John Kinsella (poet) - Later Poetry and Writing

Later Poetry and Writing

Kinsella has published over thirty books and his many awards include three Western Australian Premier's Book Awards, the Grace Leven Prize for Poetry, the John Bray Award for Poetry, and the 2008 Christopher Brennan Award.

His poems have appeared in journals such as Stand, The Times Literary Supplement, The Kenyon Review, Poetry Salzburg Review and Antipodes. His poetry collections include: Poems 1980-1994, The Silo, The Undertow: New & Selected Poems, Visitants (1999), Wheatlands (with Dorothy Hewett, 2000) and The Hierarchy of Sheep (2001). His most recent book, Peripheral Light: New and Selected Poems, includes an introduction by Harold Bloom and his next poetry collection, The New Arcadia, was published in June 2005.

Kinsella is a vegan and has written about the ethics of vegetarianism. In 2001 he published a book of autobiographical writing, called Auto. He has also written plays, short stories and the novels Genre and Post-colonial.

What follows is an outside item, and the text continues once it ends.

-26.4], "optB88-vdW": [-29.9, -25.2, -22.0], "spread": [6.4, 5.2, 4.4]}}]}}, "on_the_layer_with_one_molecule_missing": {"the_layer_alone": {"room_above_the_roomiest_site_Å": 2.8, "work_function_eV": 3.36, "dipole_e_Å": 1.28}, "binding": {"value": {"quantity": "adsorption energy of the whole precursor, which is negative where it binds", "eV": {"r²SCAN+rVV10": -0.89, "optB88-vdW": -0.98, "rev-vdW-DF2": -0.59}, "agreement": "The slab's 3 methods with dispersion agree on the sign, and span 0.39 eV, or 44% of r²SCAN+rVV10's value."}, "held_by": "no bond or hydrogen bond, going by distances", "shortest_distances_Å": {"its H to an inhibitor's O": 2.33}, "height_of_its_Hf_above_the_undisturbed_layer's_highest_heavy_atom_Å": 2.4, "bader_charge_of_the_bound_molecule_e": 0.02}, "reactions": [{"sort": "scission of one of its C–H bonds", "equation": "Hf(NMe₂)₄ → C₈H₂₃HfN₄* + H*, by C–H scission", "outcome": "DFT converged a saddle, which in the learned potential leads from the whole precursor to the products. On the way in between the inhibitors, the potential found no hump that lay above both its own top of the reaction and a level 1.1 eV under the gas.", "doubts": ["Some of these results are doubtful; see the notes after them."], "values": [{"quantity": "energy of the saddle, from the layer and the gas apart", "eV": {"r²SCAN+rVV10": 0.23, "optB88-vdW": 0.17, "rev-vdW-DF2": 0.53}, "agreement": "The slab's 3 methods with dispersion agree on the sign, and span 0.36 eV, or 157% of r²SCAN+rVV10's value."}, {"quantity": "barrier, from the bound precursor to the saddle", "eV": {"r²SCAN+rVV10": 1.12, "optB88-vdW": 1.14, "rev-vdW-DF2": 1.13}, "agreement": "The slab's 3 methods with dispersion span 0.02 eV, or 2% of r²SCAN+rVV10's value."}, {"quantity": "reaction energy with all the products on the surface, from the layer and the gas apart", "eV": {"r²SCAN+rVV10": 0.13, "optB88-vdW": -0.01, "rev-vdW-DF2": 0.36}, "agreement": "The slab's 3 methods with dispersion lie on both sides of zero, and span 0.37 eV, or 285% of r²SCAN+rVV10's value."}], "states": [{"state": "the reaction's top", "energy_eV": 0.23, "lengths_Å": {"C173–H176": 1.86, "H176–Cu103": 1.83, "C173–Cu103": 3.07}, "height_of_its_Hf_above_the_undisturbed_layer's_highest_heavy_atom_Å": 1.8, "bonded_neighbours_Å": {"Cu103": "H176 1.83, 9 Cu at 2.42 to 2.55", "C173": "H177 1.08, H178 1.09, N174 1.33", "H176": "Cu103 1.83, Cu98 1.85"}, "bader_charges_e": {"Cu103": 0.11, "C173": 0.52, "H176": -0.24}, "work_function_eV": 2.71, "dipole_e_Å": 1.82}, {"state": "the products on the surface", "energy_eV": 0.13, "lengths_Å": {"C173–H176": 2.53, "H176–Cu103": 1.72, "C173–Cu103": 3.5}, "height_of_its_Hf_above_the_undisturbed_layer's_highest_heavy_atom_Å": 2.1, "bonded_neighbours_Å": {"Cu103": "H176 1.72, 9 Cu at 2.44 to 2.55", "C173": "H177 1.09, H178 1.09, N174 1.30", "H176": "Cu83 1.71, Cu103 1.72, Cu98 1.75"}, "bader_charges_e": {"Cu103": 0.11, "C173": 0.64, "H176": -0.3}, "work_function_eV": 2.26, "dipole_e_Å": 2.19}], "positions_Å": {"the reaction's top": "Cu98 9.50 1.24 12.17; Cu103 11.60 0.03 12.11; Hf172 10.54 1.64 18.06; C173 11.25 0.67 15.09; N174 11.07 1.61 16.00; C175 11.95 2.78 15.91; H176 10.94 1.21 13.33; H177 12.24 0.55 14.67; H178 10.54 -0.16 15.05; H179 12.95 2.51 15.56; H180 12.04 3.28 16.88; H181 11.51 3.50 15.21; C182 7.91 0.53 19.09; N183 9.28 0.19 18.75; C184 9.62 -1.12 19.26; H185 7.75 0.51 20.18; H186 7.64 1.52 18.73; H187 7.20 -0.19 18.65; H188 10.62 -1.43 18.95; H189 8.91 -1.88 18.89; H190 9.58 -1.15 20.36; C191 13.01 0.20 19.24; N192 12.30 1.45 19.05; C193 13.02 2.55 19.67; H194 12.57 -0.61 18.65; H195 13.02 -0.11 20.29; H196 14.06 0.28 18.91; H197 12.47 3.48 19.55; H198 13.17 2.38 20.75; H199 14.01 2.68 19.22; C200 9.63 4.67 17.96; N201 9.84 3.43 18.66; C202 9.47 3.50 20.06; H203 9.87 4.56 16.90; H204 8.58 4.99 18.03; H205 10.25 5.48 18.37; H206 9.65 2.55 20.57; H207 10.06 4.27 20.60; H208 8.41 3.75 20.19"}, "notes_on_the_results": {"doubts": ["Its product has a HfC₈H₂₃N₄ with no bond to the face or the layer. Whether that would stay wasn't calculated."]}}, {"sort": "scission of its Hf–NMe₂ bond", "equation": "Hf(NMe₂)₄ → Hf(NMe₂)₃* + NMe₂*", "outcome": "DFT converged a saddle, which in the learned potential leads from the whole precursor to the products.", "doubts": ["Some of these results are doubtful; see the notes after them."], "values": [{"quantity": "energy of the saddle, 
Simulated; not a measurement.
{"property": "hyperfine couplings of a paramagnetic defect, as ESR and ENDOR would see them", "host": "hexagonal La₂O₃", "formula": "La2O3", "defect": "a vacancy of O", "symbol": "v_O", "charge": -2, "spin_S": "1", "lies_on": "site 2 of O's 2 kinds (4 La at a mean 2.39 Å in the crystal)", "method": "Every coupling is calculated by DFT, and not measured, in the plane-wave PAW program VASP 6.6.1 (a patched build), with the tensors as in Szász, Hornos, Marsman and Gali (Phys. Rev. B 88, 075202). Each is under its method's name: the screened hybrid HSE06; DD-PBE0, an unscreened hybrid with a share of 1/ε∞ = 0.225 of exact exchange (with ε∞ from r²SCAN in our DFT code); the meta-GGA r²SCAN; or the GGA PBEsol. With less exact exchange a trapped carrier tends to spread further. The cell has 120 sites, on r²SCAN's lattice from our DFT code, with the Γ point alone, a cutoff of 400 eV and the PAW files La_GW and O. The starting structure and the spin came from an earlier search over sites, shapes and spins, in r²SCAN and HSE06 in our DFT code. HSE06 relaxed it at that spin, aiming at forces under 0.05 eV/Å. Each method was then made self-consistent at that one structure and spin, from HSE06's orbitals. The contact term includes VASP's perturbative term for the core's polarisation at O, which VASP finds with a GGA's potential in every method. It leaves out the frozen core's polarisation at La. No quadrupole coupling is given for La, as the field gradient there depends too much on the PAW file or on spin–orbit coupling. No zero-field splitting is given, since this method can't give one for spins on heavier atoms or on separate anions. The calculation is scalar-relativistic, with no spin–orbit coupling, and so has no g shift and no orbital term. It has no vibrations either. Nuclear spins, moments and abundances are from EasySpin's table, after Stone (IAEA INDC(NDS)-0658 and 0650).", "lab_check": "Couplings of a host's own d metal, or of a guest like it, with spin in its d shell are hardly checked, and may be as poor as those of other transition metals. For transition-metal guests' own nuclei, the method missed its check against 26 measured couplings: HSE06's median error in a coupling's size was 39%, with 8 within 30%. DD-PBE0's was 39%, r²SCAN's 48% and PBEsol's 48%. Even the 14 d³ and d⁵ ions of V to Fe, which have little orbital moment, were all too small in size in HSE06, by 30 to 57%. The 5 d⁷ and d⁸ ions of Co, Ni and Cu, whose orbital term is left out, were all too large, by 15 to 216%. For nuclei other than transition-metal guests' own, the method passed its check against 73 measured couplings of 45 centres: HSE06's median error in a coupling's size was 7%, with 65 within 30%. DD-PBE0's was 7%, r²SCAN's 10% and PBEsol's 19%. HSE06's median error in 16 measured quadrupole couplings' sizes was 7%, and 56 of 69 centres had the point group of their source's model. Signs weren't checked, and many of the measured values were read from abstracts or from others' tables. Another 10 measured centres have no finished calculation.", "known_error": "In tests in HSE06 on a few centres, the largest coupling of the atom with the most spin changed by up to 6% in a cell twice as large (5 centres, in SiC, AlN, Si₃N₄ and HfO₂), by up to 3% with a higher cutoff and finer grids (9 centres), and by under 1% when relaxed further (10). Weaker couplings changed by up to 11%, 6% and 24%. All of those were at the Γ point. In narrower gaps the spin reaches further, and the errors are larger: for Se⁺ in Si, in PBEsol, 512 sites on a mesh changed the nearest Si's coupling by about 20%, and a weaker one by over a factor of two. Each PAW file was tested on a few small radicals or free ions, against all-electron X2C in PySCF in the same functional, with the coupling's operator by our own code. Each isotope below has VASP's error in a for the worst test with s-like spin, and for the worst with pure p or d spin, whose a comes from polarisation alone, where there was such a test. Those errors are percentages of the all-electron HSE06 value, and a positive one lies on the side away from zero. With p or d spin, much of r²SCAN's and PBEsol's difference from HSE06 in a is this error in the core's treatment, so b and the atoms' spins compare the functionals more fairly. The field gradients weren't tested in that way. Searching 61 defects again, with three times the random moves, found a lower state at 7 of their 183 stable charges (4%).", "definitions": "Couplings are for H = S·A·I, with the state's whole spin S, and include the sign of the isotope's magnetic moment. The isotropic part a is the contact term. The axial part b is half of the dipolar principal value of largest size, so an axial tensor has a + 2b along its axis and a − b across it. At g = 2, 28.0 MHz splits a line by 1 mT. Vzz is the electric field gradient's principal value of largest size, and η is |Vxx − Vyy|/|Vzz|. In the methods other than HSE06, b and Vzz are from the principal values whose axes lie nearest to HSE06's. An atom's spin is the net spin, in electrons, of all the space that is nearer to it than to any other atom, so a vacancy's is shared among its neighbours. The parts by angular momentum are those within its PAW sphere, which misses much of a diffuse orbital and can take in some of a neighbour's. Places are in Å from the defect's middle. They and the axes are in the Cartesian frame of the primitive cell below. A small v is a vacancy.", "notes": ["Another state, with S = 2, was relaxed too, though not fully, and in HSE06 lies 0.12 eV above this one.", "Spin lies in the d shell of La. Except in high-spin d⁵ and octahedral d³, the missing orbital term can change its couplings by up to a factor of three, or even their sign."], "structure_in_HSE06": {"in_words": "A 4-fold site of O is empty.", "atoms_as_element_x_y_z_spin": ["La 0.00 2.26 0.59 0.18", "La -1.96 -1.14 0.59 0.18", "La 1.96 -1.14 0.59 0.18", "La 0.00 0.00 -2.40 0.44", "O 0.00 2.36 -1.85 0.13", "O -2.04 -1.18 -1.85 0.13", "O 2.04 -1.18 -1.85 0.13", "O 2.05 1.19 2.22 -0.01", "O -2.06 1.19 2.22 -0.01", "O 0.00 -2.39 2.23 -0.01", "La 0.00 0.00 3.62 -0.09"]}, "spin_on_all_atoms_by_element": {"HSE06": {"La": 1.2, "O": 0.81}, "DD-PBE0": {"La": 1.19, "O": 0.81}, "r²SCAN": {"La": 1.24, "O": 0.76}, "PBEsol": {"La": 1.24, "O": 0.76}}, "isotopes": {"¹³⁹La": {"I": "7/2", "γ/2π_MHz/T": 6.061, "Q_barn": 0.2, "natural_abundance_percent": 99.91, "tests_on_radicals": {"with pure d spin": "none", "with s-like spin": {"all_electron_a_in_HSE06_MHz": 2920, "VASP's_error_percent": {"HSE06": -8, "r²SCAN": -11, "PBEsol": -17}}, "VASP's_error_in_b_in_HSE06_percent": -2}}, "¹⁷O": {"I": "5/2", "γ/2π_MHz/T": -5.774, "Q_barn": -0.0256, "natural_abundance_percent": 0.038, "tests_on_radicals": {"with s-like spin": {"all_electron_a_in_HSE06_MHz": -275, "VASP's_error_percent": {"HSE06": 3, "r²SCAN": 15, "PBEsol": 6}}, "with pure p spin": {"all_electron_a_in_HSE06_MHz": -58.8, "VASP's_error_percent": {"HSE06": 5, "r²SCAN": 69, "PBEsol": 19}}, "VASP's_error_in_b_in_HSE06_percent": 2}}}, "about_the_shells": "No symmetry was imposed on the runs. The approximate point group has those of the crystal's operations that keep the nearby atoms within 0.07 Å (0.2 Å in a flexible network, if its bonds match), and the main spins and their couplings within 15%, in HSE06 or on a mesh if one was run. Spins and tensors are averaged over it, since the supercell and its k-point often have less symmetry than the defect. Where they split like nuclei by more than that, the group found is too low. A shell is the nuclei of one element that lie about as far from the defect's middle and whose principal values match within about 5% of the largest, by symmetry or by chance. Its values are their mean, and its place, neighbours and axis are those of one of them. Only the defect's own atoms, those with the most spin and the most strongly coupled are given, and none that lies nearly as close to the defect's image in the next cell. The values are for one frozen structure, whose spin can be gathered on fewer atoms than ESR finds. A real centre that hops or tunnels between like distortions shows their average, and one on another of the host's sites may differ.", "approximate_point_group": "C3v", "shells": [{"nucleus": "¹³⁹La", "count": 1, "role": "the one with the most spin in HSE06", "place_Å": "0.00 0.00 -2.40", "neighbours": "6 O at 2.42 to 2.81 Å", "spin_on_each_atom": {"HSE06": 0.441, "DD-PBE0": 0.434, "r²SCAN": 0.461, "PBEsol": 0.386}, "spin_in_its_sphere_in_HSE06": {"s": 0.009, "p": 0.015, "d": 0.167, "f": 0.014}, "isotropic_a_MHz": {"HSE06": 213, "DD-PBE0": 209, "r²SCAN": 254, "PBEsol": 191}, "axial_b_MHz": {"HSE06": 3.72, "DD-PBE0": 3.86, "r²SCAN": 4.08, "PBEsol": 4.05}, "principal_values_in_HSE06_MHz": [221, 209, 209], "axis_of_b_in_HSE06": "0.00 0.00 1.00"}, {"nucleus": "¹³⁹La", "count": 1, "place_Å": "0.00 0.00 3.62", "from_the_nearest_atom_with_the_most_spin_Å": 6.02, "neighbours": "7 O at 2.37 to 2.77 Å", "spin_on_each_atom": {"HSE06": -0.086, "DD-PBE0": -0.085, "r²SCAN": -0.097, "PBEsol": -0.076}, "spin_in_its_sphere_in_HSE06": {"s": -0.002, "p": -0.005, "d": -0.017, "f": -0.009}, "isotropic_a_MHz": {"HSE06": -60.4, "DD-PBE0": -59.4, "r²SCAN": -65.6, "PBEsol": -54.7}, "axial_b_MHz": {"HSE06": -5.64, "DD-PBE0": -5.66, "r²SCAN": -6.01, "PBEsol": -4.83}, "principal_values_in_HSE06_MHz": [-71.7, -54.8, -54.8], "axis_of_b_in_HSE06": "0.00 0.00 1.00"}, {"nucleus": "¹³⁹La", "count": 3, "place_Å": "1.96 -1.14 0.59", "from_the_nearest_atom_with_the_most_spin_Å": 3.75, "neighbours": "6 O at 2.37 to 2.85 Å", "spin_on_each_atom": {"HSE06": 0.175, "DD-PBE0": 0.175, "r²SCAN": 0.179, "PBEsol": 0.172}, "spin_in_its_sphere_in_HSE06": {"s": 0.002, "p": 0.008, "d": 0.056, "f": 0.012}, "isotropic_a_MHz": {"HSE06": 27.1, "DD-PBE0": 26.1, "r²SCAN": 54.9, "PBEsol": 38.8}, "axial_b_MHz": {"HSE06": -6.94, "DD-PBE0": -7.12, "r²SCAN": -6.21, "PBEsol": -6.09}, "principal_values_in_HSE06_MHz": [38.8, 29.2, 13.2], "axis_of_b_in_HSE06": "0.68 -0.39 -0.62"}, {"nucleus": "¹³⁹La", "count": 3, "place_Å": "0.00 -4.50 0.64", "from_the_nearest_atom_with_the_most_spin_Å": 5.43, "neighbours": "7 O at 2.36 to 2.78 Å", "spin_on_each_atom": {"HSE06": 0.031, "DD-PBE0": 0.032, "r²SCAN": 0.031, "PBEsol": 0.035}, "spin_in_its_sphere_in_HSE06": {"p": 0.001, "d": 0.013, "f": 0.003}, "isotropic_a_MHz": {"HSE06": -7.77, "DD-PBE0": -7.75, "r²SCAN": -8.82, "PBEsol": -6.66}, "axial_b_MHz": {"HSE06": 1.13, "DD-PBE0": 1.18, "r²SCAN": 1.13, "PBEsol": 1.29}, "principal_values_in_HSE06_MHz": [-9.13, -8.66, -5.52], "axis_of_b_in_HSE06": "0.00 0.95 -0.32"}, {"nucleus": "¹⁷O", "count": 3, "place_Å": "2.04 -1.18 -1.85", "from_the_nearest_atom_with_the_most_spin_Å": 2.42, "neighbours": "4 La at 2.31 to 2.44 Å", "spin_on_each_atom": {"HSE06": 0.134, "DD-PBE0": 0.133, "r²SCAN": 0.128, "PBEsol": 0.114}, "spin_in_its_sphere_in_HSE06": {"p": 0.022}, "isotropic_a_MHz": {"HSE06": -1.53, "DD-PBE0": -1.47, "r²SCAN": -3.46, "PBEsol": -0.07}, "core's_part_of_a_in_HSE06_MHz": 2.0, "axial_b_MHz": {"HSE06": -1.74, "DD-PBE0": -1.74, "r²SCAN": -1.63, "PBEsol": -1.4}, "principal_values_in_HSE06_MHz": [-5.0, 1.76, -1.34], "quadrupole_coupling_eQVzz/h_MHz": {"HSE06": 1.21, "DD-PBE0": 1.21, "r²SCAN": 1.11, "PBEsol": 1.1}, "η_in_HSE06": 0.72}, {"nucleus": "¹⁷O", "count": 3, "place_Å": "2.05 1.19 2.22", "from_the_nearest_atom_with_the_most_spin_Å": 5.19, "neighbours": "6 La at 2.64 to 2.84 Å", "spin_on_each_atom": {"HSE06": -0.007, "DD-PBE0": -0.007, "r²SCAN": -0.009, "PBEsol": -0.002}, "spin_in_its_sphere_in_HSE06": {"s": -0.001, "p": -0.005}, "isotropic_a_MHz": {"HSE06": 2.27, "DD-PBE0": 2.18, "r²SCAN": 1.97, "PBEsol": 1.4}, "core's_part_of_a_in_HSE06_MHz": -0.44, "axial_b_MHz": {"HSE06": 0.31, "DD-PBE0": 0.31, "r²SCAN": 0.49, "PBEsol": 0.07}, "principal_values_in_HSE06_MHz": [2.89, 2.22, 1.71], "quadrupole_coupling_eQVzz/h_MHz": {"HSE06": 0.65, "DD-PBE0": 0.65, "r²SCAN": 0.56, "PBEsol": 0.57}, "η_in_HSE06": 0.08}, {"nucleus": "¹⁷O", "count": 1, "place_Å": "0.00 0.00 6.10", "from_the_nearest_atom_with_the_most_spin_Å": 7.78, "neighbours": "4 La at 2.35 to 2.48 Å", "spin_on_each_atom": {"HSE06": -0.003, "DD-PBE0": -0.003, "r²SCAN": -0.003, "PBEsol": -0.001}, "spin_in_its_sphere_in_HSE06": {"s": -0.001, "p": -0.001}, "isotropic_a_MHz": {"HSE06": 2.42, "DD-PBE0": 2.38, "r²SCAN": 2.42, "PBEsol": 2.05}, "core's_part_of_a_in_HSE06_MHz": -0.07, "axial_b_MHz": {"HSE06": 0.17, "DD-PBE0": 0.17, "r²SCAN": 0.17, "PBEsol": 0.12}, "principal_values_in_HSE06_MHz": [2.75, 2.25, 2.25], "axis_of_b_in_HSE06": "0.00 0.00 1.00", "quadrupole_coupling_eQVzz/h_MHz": {"HSE06": -0.54, "DD-PBE0": -0.54, "r²SCAN": -0.5, "PBEsol": -0.61}, "η_in_HSE06": 0.0}, {"nucleus": "¹⁷O", "count": 3, "place_Å": "0.00 -4.60 -1.79", "from_the_nearest_atom_with_the_most_spin_Å": 4.64, "neighbours": "4 La at 2.34 to 2.43 Å", "spin_on_each_atom": {"HSE06": 0.033, "DD-PBE0": 0.033, "r²SCAN": 0.031, "PBEsol": 0.032}, "spin_in_its_sphere_in_HSE06": {"p": 0.008}, "isotropic_a_MHz": {"HSE06": -0.77, "DD-PBE0": -0.75, "r²SCAN": -1.22, "PBEsol": -0.22}, "core's_part_of_a_in_HSE06_MHz": 0.72, "axial_b_MHz": {"HSE06": -0.92, "DD-PBE0": -0.93, "r²SCAN": -1.01, "PBEsol": -0.8}, "principal_values_in_HSE06_MHz": [-2.6, 0.3, -0.01], "axis_of_b_in_HSE06": "0.00 0.98 0.19", "quadrupole_coupling_eQVzz/h_MHz": {"HSE06": -0.62, "DD-PBE0": -0.62, "r²SCAN": -0.58, "PBEsol": -0.63}, "η_in_HSE06": 0.87}], "agreement_between_methods": {"about": "Each is against HSE06. The overlap is 1 − Σ|s − s′|/Σ(|s| + |s′|) over all atoms, and is 1 where their spins are the same. The counts and the mean are over the shells above that have a principal value of 5 MHz or more in HSE06, and the mean is of the changes' sizes. DD-PBE0 has nearly HSE06's share of exact exchange in this host, so their agreement is little test.", "DD-PBE0": {"overlap_of_the_atoms'_spins": 1.0, "shells_with_the_same_sign_of_a": "5 of 5", "same_strongest_shell": true, "mean_change_in_the_largest_principal_value_percent": 1}, "r²SCAN": {"overlap_of_the_atoms'_spins": 0.97, "shells_with_the_same_sign_of_a": "5 of 5", "same_strongest_shell": true, "mean_change_in_the_largest_principal_value_percent": 29}, "PBEsol": {"overlap_of_the_atoms'_spins": 0.93, "shells_with_the_same_sign_of_a": "5 of 5", "same_strongest_shell": true, "mean_change_in_the_largest_principal_value_percent": 20}}, "host_crystal": {"space_group": "P-3m1", "primitive_cell_Å": ["3.9352 0.0000 0.0000", "-1.9676 3.4080 0.0000", "0.0000 0.0000 6.1270"], "supercell_matrix": [[2, 4, 0], [2, -2, 0], [-1, -2, -2]], "nearest_image_Å": 13.6}, "run_times": ["a rough start in PBEsol or PBEsol+U, an HSE06 relaxation, and the couplings in HSE06 and then in the three other methods, in VASP (119 atoms): 10,721 s on 16 vCPUs (AMD EPYC).", "a rough start in PBEsol or PBEsol+U and an HSE06 relaxation of the other state, in VASP (119 atoms): 26,483 s on 16 vCPUs (AMD EPYC)."]}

Kinsella teaches at Cambridge University, where he is a Fellow of Churchill College. Previously, he was Professor of English at Kenyon College, USA, where he was the Richard L Thomas Professor of Creative Writing in 2001.

Kinsella's manuscripts are housed in the University of Western Australia, the National Library of Australia, the University of New South Wales, Kenyon College and the University of Leeds. The main collection is in the Scholars' Centre of the University of Western Australia Library.

Kinsella's latest book, Activist Poetics: Anarchy in the Avon Valley, was published in 2010 by Liverpool University Press, and is edited by Niall Lucy.